Class Distribution Analysis: Investigate the distribution of the 10 categories within the dataset using a histogram. This will help determine if the dataset is balanced, meaning it has an equal number of images from each category, or if some categories are over or underrepresented.
In [6]:
# Define the class labels of the Fashion MNIST dataset
# Define the class names corresponding to the labels in the dataset
class_names = ["T-shirt/top", "Trouser", "Pullover", "Dress", "Coat",
"Sandal", "Shirt", "Sneaker", "Bag", "Ankle boot"]
In [7]:
# Display random images from each of the fashion categories
import matplotlib.pyplot as plt
# Loop through each fashion category
for i in range(10):
# Randomly select an image index corresponding to the current fashion category
idx = np.random.choice(np.where(y_train == i)[0])
# Plot the image
plt.subplot(2, 5, i+1)
plt.imshow(x_train[idx], cmap='gray')
plt.title(class_names[i])
plt.tight_layout()
plt.show()

■ Task to carry out ■
According to the Fashion MNIST notebook excerpt, what type of chart is to be used to investigate the distribution of the 10 categories within the dataset?

■ Supplied records ■
## In3Ga3N2P2As2 in P1
PBEsol results
B_0: 83 GPa

## Mg2Sc2Cu in I4/mmm
r2SCAN+rVV10 results
ΔE_f: -0.14 eV/atom

## Zr2As in I4/mmm, uniaxial strain ε = -1% along [001]
r²SCAN results
remark: without LO-TO splitting
highest optical phonon frequency at Γ: 277 cm^-1

## CsKH2S2 in Pm
r²SCAN results
unit-cell parameter a: 4.553 Å
b-axis lattice constant: 5.332 Å
lattice parameter c: 7.008 Å
theoretical density: 2.377 g/cm³
mean NN distance: 1.920 Å
∠(a, c) of the conventional cell: 102.1 °

## TiNbSiC in P-3m1
PBEsol results
frequency of the lowest Γ-point optical mode (negative values denote imaginary frequencies): 111.7 cm^-1
phonon-limited in-plane resistivity ρ_ab at 300 K: 13.26 μΩ-cm
c-axis resistivity due to electron-phonon scattering at 300 K: 35.73 μΩ-cm
EPC constant λ: 0.348
average distance an electron travels between collisions at 300 K: 8.286 nm

## Ti4Se7S in Cm
rVV10 results
ΔE_f: -1.12 eV/atom

## C40 VSi2
PBEsol results
ΔE_f: -0.59 eV/atom
experiment: formation enthalpy -125.6 kJ/mol (hexagonal)

## CsVOBr3Cl in P1
r²SCAN results
remark: doubtful
CBM effective mass: 3.91 m0

## Ti3Cd2 in R-3m, on the lattice of Ti3Al2
PBEsol results
electronic DOS in a window of about ±0.2 eV centered on the Fermi energy: 1.096 states/eV per atom
spin polarization near E_F: 2.89 %
highest spin magnetic moment among all atomic sites: 0.729 μ_B

## Ga4P2AsSb in P-4m2
LDA results
calculated smallest direct gap: 0.510 eV

## Ga6P2AsSb3 in P3m1, +3.6% uniaxial strain along [0001]
LC-ωPBE results
calculated band gap: 4.29 eV

## TiPdGe in F-43m
HSE06 results
calculated band gap: 0.99 eV

## Hf2GaN in R-3m
rev-vdW-DF2 results
calculated band gap: 0.00 eV

## AgZnInSeS2 in P1
SevenNet-0+D3(BJ) (machine-learned potential) results
B_0: 58 GPa

## SnGe4C in I-4m2, at 1 GPa
r²SCAN results
unit-cell parameter a: 3.829 Å
lattice parameter c: 16.66 Å
theoretical density: 5.727 g/cm³
mean NN distance: 2.313 Å
minimum distance from Sn to its nearest neighbors: 2.548 Å
first-shell Sn bond distance (max.): 2.548 Å

## Mg7S3Te4 in Imm2
PBEsol results
atomic volume: 28.1 Å3/atom

## MgCd2Hg2Se5 in R3m
PBEsol results
polycrystalline shear modulus in the Voigt-Reuss-Hill approximation: 14.62 GPa
modulus of elasticity (Hill average): 40.01 GPa
second-order elastic constant C11: 75.92 GPa
second-order elastic constant C12: 41.57 GPa
second-order elastic constant C13: 35.61 GPa
second-order elastic constant C33: 77.36 GPa

## SnPb3STeSe2 in Pmm2
PBEsol results
remark: without LO-TO splitting
highest optical phonon frequency at Γ: 179 cm^-1

## SiO2 in C2221
r²SCAN results
atomic volume: 14.9 Å3/atom
experiment: volume 15.08 Å³/atom (diffraction)

## Sb2S3 in P21/c, -0.8% isotropic strain within the (010) plane
rVV10 results
frequency of the lowest Γ-point optical mode (negative values denote imaginary frequencies): 25.16 cm^-1

## TiIrRh2 in P4/mmm
r2SCAN+SOC results
calculated band gap: 0.00 eV

## HgGaAlTe3Se in P1
PET-OMAD-S+D3(BJ) (machine-learned potential) results
B_0: 36 GPa

## InAl3P2Sb2 in P-4m2
PET-OMat-S (machine-learned potential) results
ΔE_f: -0.25 eV/atom

## Ba4H4At3I in I4mm
optB86b-vdW results
atomic volume: 29.3 Å3/atom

■ Written answer ■
A histogram.